I have a dataframe like this:
id info_version
124 2.0.0
124 2.0.0
124 1.0.0
124 1.5.6
124 0.4.5
345 v2alpha1
345 v1alpha1
348 1.0.0-Snapshot
348 1.0.0-Snapshot
I want to compare between theinfo_version
and check how many times does the version go backward, like from 2.0.0 to 1.0.0 or from v2 to v1. I am not sure how this will be possible, or if i will have to use the packaging Version class
in order to compare.
In my expected output, I would like a count of the number of api_spec_id
where such phenomenon is observed.
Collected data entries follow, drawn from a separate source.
{"formula": "YBe2F7", "sg": "Pa-3, cubic", "xc": "PBEsol", "D_calc [g/cm³]": 2.39}
{"formula": "PbNbO3F", "sg": "P2_1/c, monoclinic", "xc": "r²SCAN+rVV10", "D_calc [g/cm³]": 7.28, "signed distance to the hull of all other phases (positive above) [meV atom⁻¹]": 19, "E_coh [eV/atom]": 5.84}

First-principles data

Formula	Space group	System	Functional	Remark	Result
RuNiSi4	R-3m, rhombohedral	-	MACE-MPA-0 (machine-learned potential)	-	frequency of the lowest Γ-point optical mode (negative values denote imaginary frequencies) 59.24 cm⁻¹
Li2BiSbO6	R3, rhombohedral	-1.6% biaxial strain in the (0001) plane	DFT-PBEsol	-	a 5.266 Å; c-axis length 14.49 Å; density ρ 6.305 g/cm^3; average nearest-neighbour interatomic distance 2.021 Å; smallest first-neighbour distance of oxygen 1.978 Å; maximum first-shell bond length around oxygen 2.332 Å
ordered In0.5Al1.5O3	R3, rhombohedral	-0.75% biaxial strain in the (10-10) plane	DFT-PBEsol	doubtful	orientationally averaged effective hole mass (harmonic average) 1.958 m_0
1T-stannic selenide	-	-	PBE+D3(BJ)	-	elastic modulus C33 31.86 GPa; elastic modulus C44 11.07 GPa; VRH Poisson's ratio 0.259
In8Te3Se3S2	P3m1, trigonal	+4.5% shear strain between [1-100] and [0001]	r2SCAN+D4	-	computed band gap E_g 0.38 eV
PbFeO2	P4/mmm	-	SevenNet-l3i5 (machine-learned potential)	doubtful: it relaxed to a cell whose proportions differ from the given one's by over 8%	frequency of the lowest Γ-point optical mode (negative values denote imaginary frequencies) -199.0 cm⁻¹
SnSi3O8	Cmmm	on the lattice of GeSi3O8	DFT-PBEsol	-	orientationally averaged effective hole mass (harmonic average) 1.287 m_0
ordered In0.5Ga0.5Se	P63mc, hexagonal	-	PBE+D3(BJ)	-	orientationally averaged effective hole mass (harmonic average) 0.144 m_0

Compound & Space group & Method & Remark & Result \\
\hline
TaRu3Ge2 & P4/mmm & HSE06 & - & wavenumber of the lowest-lying optical phonon at the Brillouin zone centre (negative if imaginary) 63.90 1/cm \\
PdNiCuIn & I-4m2 & PBEsol & - & wavenumber of the lowest-lying optical phonon at the Brillouin zone centre (negative if imaginary) 146.0 1/cm; ab-plane electron-phonon resistivity at 300 K 5.468 uOhm cm; phonon-limited resistivity along the c axis at 300 K 2.632 uOhm cm; electron-phonon coupling strength λ 0.133; electron mean free path at 300 K 26.74 nm \\
Hf4RhZn & P4/mmm & HSE06 & - & wavenumber of the lowest-lying optical phonon at the Brillouin zone centre (negative if imaginary) 60.85 1/cm \\
BiRuTa & F$\bar{4}$3m, #216 & r²SCAN & - & m$_{e}$* 0.20 m_e \\
HfTaNbIr & F-43m & WC & - & ΔE$_{f}$ -0.45 eV per atom \\
diantimony pentaselenide (Sb$_{2}$Se$_{5}$) & C2/c, #15 & MACE-MPA-0 (machine-learned potential) & - & ΔE$_{f}$ -0.04 eV per atom \\
F$_{6}$PbW & Fm$\bar{3}$m, #225 & rSCAN & - & ΔE$_{f}$ -2.43 eV per atom \\
AlGa$_{3}$S$_{4}$Se$_{4}$Sr$_{2}$ & Pm, #6 & rev-vdW-DF2 & doubtful: it includes the strain energy of another functional's geometry & ΔE$_{f}$ -1.22 eV per atom \\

It will be like:
id count
124 2
345 1
348 0
Any suggestions or ideas on how this could be achieved would be really grateful.
I would use the packaging
library to handle version number comparisons automatically, then a custom groupby.apply
:
from packaging.version import Version
out = (df['info_version'].apply(Version)
.groupby(df['api_spec_id'])
.apply(lambda s: s.iloc[1:].lt(s.shift().iloc[1:]).sum())
)
Output:
api_spec_id
124 2
345 1
Name: info_version, dtype: int64
You can use a custom function and set up a default version number in case of a non valid version:
from packaging.version import Version, InvalidVersion
def version(s):
try:
return Version(s)
except InvalidVersion:
return Version('0')
out = (df['info_version'].apply(version)
.groupby(df['api_spec_id'])
.apply(lambda s: s.iloc[1:].lt(s.shift().iloc[1:]).sum())
)
Output:
api_spec_id
124 2
345 1
348 0
Name: info_version, dtype: int64
You can also extract the x.y.z
part of the string in case of error with a default in case of no match:
import re
def version(s):
try:
return Version(s)
except InvalidVersion:
m = re.search('(?:\d.)*\d', s)
return Version(m.group()) if m else Version('0')
Example:
version('1.0.0-Snapshot')
# <Version('1.0.0')>